Exercise requirements:
Return the lines below that contain "averaged".

Information below:

Calculated properties

With r²SCAN, we obtain for Mg2TaNi3Sb3 (Cc) a bulk modulus B0 of 112 GPa. With r2SCAN+rVV10, we obtain for C22H20N2O8 (P-1) a bulk modulus B0 of 18 GPa. Calculations on Y2MgAl3 (P63/mmc) with r²SCAN yield a bulk modulus B0 of 72 GPa. Calculations on LuMo6Se8 (R-3) with r²SCAN yield a bulk modulus B0 of 82 GPa. Calculations on TaAl10 (Fd-3m) with r²SCAN yield a bulk modulus B0 of 95 GPa. With r²SCAN, we obtain for YV2Al4 (I4/mmm) a bulk modulus B0 of 102 GPa. With r²SCAN, we obtain for CuAgIn (Ima2) a bulk modulus B0 of 93 GPa. With r2SCAN+U, we obtain for Cr2O(PO4)2 (Pnma) a bulk modulus B0 of 89 GPa. With r2SCAN+rVV10, we obtain for zinc molybdate (ZnMoO4) (C2/c) a bulk modulus B0 of 66 GPa. With r²SCAN, we obtain for KNa2P3O6N3H3·2H2O (P-1) a bulk modulus B0 of 33 GPa. Calculations on Ti6CrCo5 (Cmmm) with r²SCAN yield a bulk modulus B0 of 161 GPa. With r²SCAN, we obtain for CaLa2GaO (P4/mmm) a bulk modulus B0 of 67 GPa.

DFT results

| compound | functional | remark | harmonic Allen-Feldman heat conductivity at 300 K [W/(m·K)] | thermal diffusivity at 300 K [mm²/s] |
|---|---|---|---|---|
| a-SiCN:H (46 at.% Si, 25 at.% C, 19 at.% N and 10 at.% H, density 2.580 g/cm³) | r2SCAN+rVV10 | a learned potential made the glass; this method failed its lab check; its conductivities tend to be low | 1.07 | 0.542 |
## CsGaSb4Si2Se12 (Cc)
HSE results
calculated E_g: 2.46 eV

## Mg2NiCuZn2 (C2/m)
HSE results
calculated E_g: 0.00 eV

## TiW2Si3O14 (C2)
r²SCAN results
calculated E_g: 3.54 eV

## NaSr5GeSe5 (Cm)
HSE results
calculated E_g: 1.98 eV

## LiMoIn26P26 (lithium molybdenum indium phosphide) (R3m)
HSE results
calculated E_g: 0.58 eV

## Be6BPO4N4 (Pnma)
HSE results
calculated E_g: 6.80 eV

## In8Ga6O21 (indium gallium oxide) (P63/m)
HSE results
calculated E_g: 3.14 eV

## Li3VSe4 (lithium vanadium selenide) (I-42m)
HSE results
calculated E_g: 2.12 eV

## BaMg6Al6Ti2O20 (R-3)
r²SCANh results
calculated E_g: 5.13 eV

## intermetallic Fe2RhAu2 (I4/mmm)
r²SCAN results
calculated E_g: 0.00 eV

## ZrSi2 (zirconium silicide) (Cmcm)
HSE results
calculated E_g: 0.00 eV
measured: band gap = 0 eV (metallic, no gap)

## Na4MoO5 (sodium molybdenum oxide) (P-1)
HSE results
calculated E_g: 4.39 eV

## Sc6WC6 (scandium tungsten carbide) (R-3)
HSE results
calculated E_g: 0.00 eV

## LaCu2AlS4 (lanthanum copper aluminum sulfide) (P3121)
HSE results
calculated E_g: 2.04 eV

## SnO2 (tin oxide) (Pbca)
HSEsol results
calculated E_g: 3.28 eV
measured: SnO2 (phase not stated): band gap = 3.5 eV (approximate value, undoped n-type)

## LaAg3Se3 (lanthanum silver selenide) (R-3)
HSE results
calculated E_g: 1.83 eV

## ScO(NO3) (I4/m)
HSE results
calculated E_g: 4.61 eV

## Ge4Se (Cmcm)
HSE results
calculated E_g: 0.00 eV

## CsNdMgTe3 (cesium neodymium magnesium telluride) (Cmcm)
HSE results
remark: 4f levels left out
calculated E_g: 2.22 eV

## Th2CdZnAs2N2 (Pccm)
HSE results
calculated E_g: 1.36 eV

## C53O (F-43m)
DD-r²SCANH results
calculated E_g: 1.52 eV

## Y2BiGaO7 (yttrium bismuth gallium oxide) (P-1)
HSE results
calculated E_g: 3.34 eV

## Th3N4 (thorium nitride) (I-43d)
HSE results
calculated E_g: 2.71 eV
measured: Th3N4 (R-3m): band gap = 1.7 eV

## Mg5Ni2O8 (Immm)
r²SCAN+U results
calculated E_g: 1.30 eV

According to MACE-MPA-0 (machine-learned potential), PdRh$_{4}$Si$_{2}$ (R$\bar{3}$m, #166) has a volume per atom of 14.4 Å3/atom.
First-principles data

* VCu3 (Fm-3m): r2SCAN volume 11.9 Å³ per atom
* HfCu2Al (P6_3/mmc): SevenNet-0 (machine-learned potential) volume 15.4 Å³ per atom
* Ba3SrC8 (C2): HSE06 volume 22.3 Å³ per atom
* η-AuSn4 (Ccce), (001) biaxial strain, ε = -0.8%: HSE03+SOC volume 25.2 Å³ per atom [expt.: unstrained AuSn4 (Aea2): volume = 24.84 Å³/atom (diffraction)]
Calculated properties

With DFT-r2SCAN, we obtain for VMoSi3Ge [Cm] (+3% biaxial strain in the (100) plane) a N(E) within ~0.2 eV of EF of 0.355 states/eV per atom, a total energy per atom referenced to zero strain of 29.29 meV per atom and a ⟨σ∥⟩ (tension positive) of 11.01 GPa.
Calculations on MnCo3 [R-3m] with optB86b-vdW (remark: doubtful: it includes the strain energy of another functional's geometry) yield a heat of formation of 0.2 eV atom⁻¹.
With DFT-PBEsol, we obtain for Zn2ScGa3O8 [R-3m] a Debye temperature ΘD from the average sound velocity of 552.0 K.
With PET-OMat-S (machine-learned potential), we obtain for chalcopyrite copper gallium telluride (uniaxial [100] strain of +2%) (remark: without LO-TO splitting) a highest phonon wavenumber at q = 0 (without LO–TO splitting) of 194 cm^-1.
Experiment gives AgCuZnSnSe4 (alloy, I-4) a band gap of 1.12 eV (film). With DFT-HSE06, we obtain for kesterite AgCuZnSnSe4 a calculated E_gap of 0.8 eV.
Calculations on InGa5Al2P8 [R3m] with DFT-PBEsol yield an elastic constant C13 of 41.82 GPa, an elastic constant C33 of 166.6 GPa, an elastic constant C44 of 41.60 GPa, a ν_VRH of 0.259, an empirically estimated Vickers hardness of 7.150 GPa and a polycrystalline longitudinal sound velocity of 6.176 km/s.
Calculations on Sc2AlN [P6_3/mmc] with DFT-PBEsol yield a cell volume per atom of 16 Å³ per atom.
With AM05, we obtain for YTeF [R-3m] a calculated smallest valence-to-conduction band gap at the same k-point of 0.917 eV.
With DFT-PBEsol, we obtain for K3Cl2Br [P-3m1] a heat of formation of -2.0 eV atom⁻¹.
As measured, Ba3As2 (phase not stated) has a density of 4.1 g/cm³ (288 K). With DFT-PBEsol, we obtain for Ba3As2 (barium arsenide) [P-3m1] a theoretical density of 5.106 g cm⁻³, a ⟨dNN⟩ of 3.306 Å, a unit-cell edge length a of 5.537 Å, a lattice parameter c of 6.881 Å and a mean radius of the first coordination shell around the barium site of 3.380 Å.
With DFT-PBEsol, we obtain for Ca2Mg4Pd3Pt [Amm2] a bulk modulus K of 69 GPa.
With DFT-PBEsol, we obtain for LiCuAl2Se4 [I-42m] a GH of 23.11 GPa, a polycrystalline Young's modulus (Hill) of 60.98 GPa, an elastic constant C11 of 76.10 GPa, an elastic constant C12 of 50.30 GPa and an elastic constant C13 of 44.25 GPa.
With SCAN+rVV10, we obtain for Mg2PtZn [Fm-3m] a calculated E_gap of 0.0 eV.
Calculations on Ni3Co2Cu [P-3m1] with PBEsol+SOC yield a N(E) within ~0.2 eV of EF of 1.716 states/eV per atom, a maximum site-projected spin moment of 1.754 μB and a maximum absolute m_orb over all atomic sites of 0.113 μB.
Calculations on SnGe [P-3m1] ((0001) in-plane biaxial strain of +1.6%) with DFT-HSE06 yield a N(E) within ~0.2 eV of EF of 0.111 states/eV per atom.
Calculations on Ca4SOF4 [C2/m] with DFT (LDA) yield a calculated E_gap of 4.1 eV.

Simulation summary

Task: estimate the SG4 result for orthorhombic TiNbNi in Ima2.
Answer: D(E) averaged from about 0.4 eV below to about 0.4 eV above EF 1.140 states/eV per atom

Task: estimate the r²SCAN result for tetragonal Ca2AuGa in P4/mmm.
Answer: bulk modulus B0 48 GPa

Task: estimate the HSE result for tungsten-site molybdenum (MoW) in tetragonal Ti3WAl2 in P4/mmm (1 in every 4 substituted).
Answer: D(E) averaged from about 0.4 eV below to about 0.4 eV above EF 0.435 states/eV per atom

Task: estimate the HSE result for a (110)-oriented surface of cubic YbHg in Pm-3m (10.4-Å-thick slab).
Answer: calculated energy gap 0.0 eV

Task: estimate the r²SCAN result for monoclinic ordered Cd0.5Zn0.5Se in C2.
Answer: lattice parameter a 5.881 angstrom, b-axis length 17.78 angstrom and c-axis lattice parameter 5.883 angstrom

Task: estimate the DFT-LDA result for a (001) film of CdSn4Se5 (about 15 Å thick ({100} on the underlying cubic axes), with Te for the outermost Se) (remark: doubtful).
Answer: workfunction 4.4 eV

Task: estimate the GGA-PBEsol result for Al substituting for Ga in Ta4GaP in P4/mcc (1 in 4).
Answer: D(E) averaged from about 0.4 eV below to about 0.4 eV above EF 0.542 states/eV per atom

Task: estimate the HSEsol result for monoclinic CuHg2BS4 in C2.
Answer: calculated energy gap 1.2 eV

Q: What does GGA-PBEsol give for a (100) slab of CaFeNiAs2 (about 8 Å thick, with antimony in place of the outermost arsenic)?
A: The average nearest-neighbor distance is 2.433 angstrom, the z_max − z_min of the atomic positions is 7.105 angstrom and the nearest-neighbor distance between a substituted site and the rest of the film is 2.491 angstrom.

Task: estimate the GGA-PBEsol result for tetragonal V8Ni in I4/mmm.
Answer: wavenumber of the lowest-lying optical phonon at the Brillouin zone centre (negative if imaginary) 168.3 1/cm

Task: estimate the GGA-PBEsol result for magnesium-site cadmium (CdMg) in tetragonal Mg2ZnGa9 in P4/mmm (1 in every 4 substituted).
Answer: D(E) averaged from about 0.4 eV below to about 0.4 eV above EF 0.361 states/eV per atom

Task: estimate the DFT-LDA result for monoclinic Ca2Ni2Ge in C2/c (remark: doubtful: it includes the strain energy of another functional's geometry).
Answer: E_f -0.5 eV atom⁻¹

Calculated properties

Crystal, Symmetry, Case, Functional, Result
YScPd, P-62m, "(10-10) surface, 18.3 Å film", PET-OMAD-S (machine-learned potential), surface energy per unit area 1.18 J/m^2
trirutile-type Ta2MgO6, -, "Ru_Ta center, 1-in-8 replacement", PET-OMat-S (machine-learned potential), substitution energy E_sub 7.39 eV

Computed values

r²SCAN+rVV10 gives GaSiS3 (space group No. 162) a bulk modulus of 41 GPa.
As measured, TiAl (γ, P4/mmm) has a bulk modulus of 110 GPa (298 K). r²SCAN predicts that γ-TiAl (space group P4/mmm) has a bulk modulus of 114 GPa.
r²SCAN gives CdHf3N (space group No. 63) a bulk modulus of 149 GPa.
r²SCAN+U predicts that YCrB2O6 (space group No. 148) has a bulk modulus of 177 GPa.
r²SCAN+rVV10 predicts that Nb2Sr6O11 (space group No. 1) has a bulk modulus of 102 GPa.
r²SCAN gives HgAg2GeSe4 (space group No. 121) a bulk modulus of 49 GPa.
r²SCAN predicts that ZnSr (space group No. 63) has a bulk modulus of 26 GPa.
GGA-PBEsol predicts that Zn2BaO3 (space group No. 71) has a bulk modulus of 126 GPa.
r²SCAN gives Co4H (space group P-3m1) a bulk modulus of 218 GPa.
r²SCAN+rVV10 predicts that Bi2OSe2 (space group No. 12) has a bulk modulus of 30 GPa.
r²SCAN predicts that ordered Mg0.75Zn0.25S (space group No. 31) has a bulk modulus of 64 GPa.
r²SCAN gives NbZrB2 (space group No. 38) a bulk modulus of 219 GPa.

Calculated properties

According to HSE06+BSE, YCd₂SbO₆ [R3, no. 146] (strained +2.25% in shear between [0001] and [112̄0]) has a refractive index at 589 nm with excitons of 2.083.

{"formula": "tetragonal magnesium silver hafnium telluride MgAg₂HfTe₄", "sg": "I-42m, no. 121", "xc": "PET-MAD-S 1.6 (machine-learned potential)", "elastic constant C44 [GPa]": 9.33, "highest zone-centre vibration of the computed cell [cm⁻¹]": 233.1, "Poisson's ratio (Hill average)": 0.426, "longitudinal speed of sound in a polycrystal [km/s]": 2.968, "transverse speed of sound in a polycrystal [km/s]": 1.068, "elastic Debye temperature [K]": 112.2}
{"formula": "trigonal Al₄As₃P", "sg": "P3m1, no. 156", "xc": "GFN1-xTB (tight binding)", "elastic constant C44 [GPa]": 24.08, "Poisson's ratio (Hill average)": 0.307, "Vickers hardness (empirical estimate) [GPa]": 4.546, "longitudinal speed of sound in a polycrystal [km/s]": 5.551, "transverse speed of sound in a polycrystal [km/s]": 2.931, "elastic Debye temperature [K]": 350.6}
{"formula": "trigonal Cd₃S₅SeZn₃", "sg": "P3m1, no. 156", "xc": "Stillinger-Weber (force field)", "elastic constant C44 [GPa]": 33.22, "Poisson's ratio (Hill average)": 0.283, "longitudinal speed of sound in a polycrystal [km/s]": 5.171, "transverse speed of sound in a polycrystal [km/s]": 2.843, "elastic Debye temperature [K]": 333.3}
{"formula": "RbBiSTe", "sg": "R3m", "xc": "PET-OMAD-S (machine-learned potential)", "elastic constant C44 [GPa]": 20.46, "Poisson's ratio (Hill average)": 0.260, "longitudinal speed of sound in a polycrystal [km/s]": 3.072, "transverse speed of sound in a polycrystal [km/s]": 1.749, "elastic Debye temperature [K]": 181.0}
{"formula": "tetragonal lithium zirconium sulfide Li₄ZrS₄", "sg": "I-42m, no. 121", "xc": "PET-OMAD-S+D3(BJ) (machine-learned potential)", "elastic constant C44 [GPa]": 10.35, "Poisson's ratio (Hill average)": 0.310, "longitudinal speed of sound in a polycrystal [km/s]": 4.596, "transverse speed of sound in a polycrystal [km/s]": 2.411, "elastic Debye temperature [K]": 296.2}
{"formula": "rhombohedral strontium gold nitride Sr₂AuN", "sg": "R-3m, no. 166", "xc": "MACE-MPA-0 (machine-learned potential)", "elastic constant C44 [GPa]": 29.18, "Poisson's ratio (Hill average)": 0.274, "longitudinal speed of sound in a polycrystal [km/s]": 3.462, "transverse speed of sound in a polycrystal [km/s]": 1.933, "elastic Debye temperature [K]": 219.5}
{"formula": "W2TiMoS8", "sg": "P3m1", "xc": "rVV10", "elastic constant C44 [GPa]": 10.83, "Poisson's ratio (Hill average)": 0.260}
{"formula": "tetragonal Ca-Mg-Sn compound CaMgSn", "sg": "P4/nmm, no. 129", "xc": "PET-OMAD-S (machine-learned potential)", "elastic constant C44 [GPa]": 24.90, "Poisson's ratio (Hill average)": 0.233, "longitudinal speed of sound in a polycrystal [km/s]": 4.402, "transverse speed of sound in a polycrystal [km/s]": 2.598, "elastic Debye temperature [K]": 286.8}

{"compound": "Zr₂MoAu", "space_group": "No. 225", "system": "+1% biaxial strain parallel to (001)", "method": "MS-PBEl", "density of states within about 0.2 eV of the Fermi level [states/eV per atom]": 0.796, "mean Fermi velocity [10⁵ m/s]": 4.054, "energy relative to the unstrained cell [meV/atom]": 1.913, "mean in-plane stress, positive in tension [GPa]": 1.773}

DFT results

Compound, Space group, System, Method, Result
Sc1 Te5, Cmcm, -, r2SCAN+rVV10, exfoliation energy 17.4 meV/Å²; exfoliation energy without the dispersion term 4.22 meV/Å²
F8 In2 Zn3, R-3m, -, r²SCAN, shear modulus 8 GPa; Young's modulus 21 GPa
Bi12 O20 Sn1 (111), I23, -, r²SCAN, surface energy 0.56 J/m2
Ge1 Hf2 N1, P63/mmc, -, r²SCAN, density 12.13 g/cm³; energy above competing phases 119 meV/atom; cohesive energy 6.53 eV/atom; states at Fermi level 0.34 per eV per atom
O6 Pb3 Ti1, C2/m, -, r2SCAN+rVV10, volume 13.4 Å³/atom
FeCr2Te4, C2/m, -, r²SCAN, volume 24.4 Å³/atom
C2 N2 Se1, Cmce, As-on-Se substitution (AsSe), "the study of a defect (r2SCAN+rVV10, against HSE06's band edges)", "defect's formation energy in mid-gap, under the growth that favours it 0.77 eV"
SrPdGa3, Cmcm, (101) surface, r²SCAN, surface energy 1.03 J/m2
Ge1 In2 Se1, I-42d, -, G0W0 from r2SCAN (with r2SCAN's spin-orbit coupling added), calculated least direct gap by G0W0 with spin-orbit coupling 0.32 eV; calculated excess of the least direct gap over the band gap by G0W0 with spin-orbit coupling 0.00 eV
Pd5 Ti1 (131), Cmmm, slab: large, the study of adsorption in BEEF-vdW (on RPBE's structures), spread of the adsorption energy of CO over BEEF-vdW's ensemble 0.21 eV
Ga15 La16 O48 Sb1, R-3, -, HSE, magnetic moment 0.00 μB/atom
Al2 Cu4 Ti3, Cmcm, -, r²SCAN, shear modulus 79 GPa; Young's modulus 199 GPa
Ge2 Ru3 V2, R3m, -, r²SCAN, magnetic moment 0.00 μB/atom
Hf4 O1 Zn2, C2/m, -, r²SCAN, density 12.16 g/cm³; energy above competing phases 45 meV/atom; cohesive energy 5.40 eV/atom; states at Fermi level 0.63 per eV per atom
V3C, Cmcm, (010) surface, the study of adsorption in HSE06 (starting from r2SCAN's structures), adsorption energy of O by HSE06 -3.154 eV
Ca2 Hf1 O4 (110), Pbam, -, r²SCAN, surface energy 1.29 J/m2
Cu2TcCl6, R-3, -, r2SCAN+rVV10, volume 21.1 Å³/atom
ordered Ba0.75Sr0.25ZrO3, I4/mmm, -, r2SCAN+rVV10, density 6.03 g/cm³; energy above competing phases 12 meV/atom; cohesive energy 6.99 eV/atom
Al1 C1 Nd3 (221), Pm-3m, -, r²SCAN, surface energy 1.01 J/m2
Mg5 Nd1 Ni1 (001), Cmcm, nonmagnetic calculation, r²SCAN, work function 3.41 eV
Ge1 Pd1 Y1, Imm2, -, r²SCAN, volume 19.4 Å³/atom
O4 Sn1 Sr2, Cmce, interstitial H atom (H_i), "r2SCAN, against HSE06's band edges", "defect's donor level, below the conduction-band bottom 0.95 eV; defect's deepest level, from the nearer band edge 0.95 eV; defect's acceptor level, above the valence-band top 3.66 eV; formation energy of interstitial H⁺ at the valence-band top, from H2 gas -1.83 eV"
In1 La1 Rh1 (10-10), P-62m, -, r²SCAN, work function 2.77 eV
Hf2 Hg1 N1, Cmcm, -, r²SCAN, bulk modulus 160 GPa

End of Information.

Response area:
Answer: D(E) averaged from about 0.4 eV below to about 0.4 eV above EF 1.140 states/eV per atom
Answer: D(E) averaged from about 0.4 eV below to about 0.4 eV above EF 0.435 states/eV per atom
Answer: D(E) averaged from about 0.4 eV below to about 0.4 eV above EF 0.542 states/eV per atom
Answer: D(E) averaged from about 0.4 eV below to about 0.4 eV above EF 0.361 states/eV per atom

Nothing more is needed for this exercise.